Related Families of Graphs
Interval graphs are chordal graphs and hence perfect graphs. Their complements belong to the class of comparability graphs, and the comparability relations are precisely the interval orders.
The interval graphs that have an interval representation in which every two intervals are either disjoint or nested are the trivially perfect graphs.
Proper interval graphs are interval graphs that have an interval representation in which no interval properly contains any other interval; unit interval graphs are the interval graphs that have an interval representation in which each interval has unit length. Every proper interval graph is a claw-free graph. However, the converse is not true. Every claw-free graph is not necessarily a proper interval graph. If the collection of segments in question is a set, i.e., no repetitions of segments is allowed, then the graph is unit interval graph if and only if it is proper interval graph.

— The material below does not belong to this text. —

According to vdW-DF2, SrPdAuSi2 [I-4m2] (uniaxial [110] strain of +1.2%) has a theoretical band gap of 0.0 eV. At the DFT-HSE06 level, BaEuRu2Ir2Ge4 [C222] shows a theoretical band gap of 0.0 eV. According to DFT-PBEsol, ZrSnS2Se2 [Imm2] has a theoretical band gap of 0.0 eV. At the DFT-HSE06 level, MgGaAlS2Te2 [P1] shows a theoretical band gap of 2.7 eV. Experiment gives CdAl2S4 (I-4) an optical gap of 3.94 eV (assuming a direct transition, at 85 K, from optical transmittance and reflectance, on a single crystal). At the DFT-HSE06 level, CdAl2S4 [I4/m] shows a theoretical band gap of 3.0 eV. In the lab, CaCuO2 (P4/mmm) shows a band gap of 1.5 eV. According to vdW-DF2, infinite-layer CaCuO2 has a theoretical band gap of 0.0 eV. Measurements on MgSiO3 (enstatite, Pbca) find a band gap of 8.8 eV (300 K, normal-incidence specular reflectance). At the evGW@r2SCAN level, MgSiO3 [C2/m] shows a theoretical band gap of 8.6 eV. At the PBE0 level, FePTe [P21/c] (at the lattice parameters of FeAsTe) shows a theoretical band gap of 2.6 eV. At the DFT-r2SCAN level, Cu5In [P2/m] shows a theoretical band gap of 0.0 eV. At the PBEsol+U+SOC level, half-Heusler DyPtBi shows a theoretical band gap of 0.0 eV. At the rVV10 level, ordered Ta0.75Nb0.25Se2 [R3m] shows a theoretical band gap of 0.0 eV. Experiment gives CdGeP2 (I-42d) a band gap of 1.8 eV (chalcopyrite, 298 K). At the DFT-r2SCAN level, chalcopyrite CdGeP2 shows a theoretical band gap of 1.2 eV. According to ωB97X, Ga2AlPAs2 [P3m1] (P = 8 GPa) has a theoretical band gap of 6.2 eV. According to AM05, NbMoSi2 [Imm2] (at the lattice parameters of NbMoAs2) has a theoretical band gap of 0.0 eV. According to DFT (LDA), In2NAs [P-4m2] (under biaxial strain of -2.4% in the (001) plane, other dimensions fixed) has a theoretical band gap of 0.0 eV. At the DFT-HSE06 level, FePd [I41/amd] shows a theoretical band gap of 0.0 eV. According to rMS-RPBEl, ordered Sn0.25Si0.75 [Pmma] (uniaxial [001] strain of -1%) has a theoretical band gap of 0.0 eV. According to HSE06+D3(BJ), PdPtSn2S8 [P-1] has a theoretical band gap of 1.1 eV. According to HSEsol, TiNbMoAl5 [P4/mmm] has a theoretical band gap of 0.0 eV. At the DFT (LDA) level, CoNi2Cu [P4/mmm] (at the lattice parameters of CoPt2Cu) shows a theoretical band gap of 0.0 eV. At the DFT-PBEsol level, CdHgSeTe [Pm] (uniaxial [001] strain of +0.8%) shows a theoretical band gap of 0.0 eV. At the vdW-DF2 level, SrAlSiN3 [P21] shows a theoretical band gap of 3.4 eV. At the optB88-vdW level, KZnSH [R-3m] shows a theoretical band gap of 2.4 eV. According to DD-r2SCANH, MgCu2O4 [Pmna] has a theoretical band gap of 1.8 eV.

The intersection graphs of arcs of a circle form circular-arc graphs, a class of graphs that contains the interval graphs. The trapezoid graphs, intersections of trapezoids whose parallel sides all lie on the same two parallel lines, are also a generalization of the interval graphs.
The pathwidth of an interval graph is one less than the size of its maximum clique (or equivalently, one less than its chromatic number), and the pathwidth of any graph G is the same as the smallest pathwidth of an interval graph that contains G as a subgraph.
The connected triangle-free interval graphs are exactly the caterpillar trees.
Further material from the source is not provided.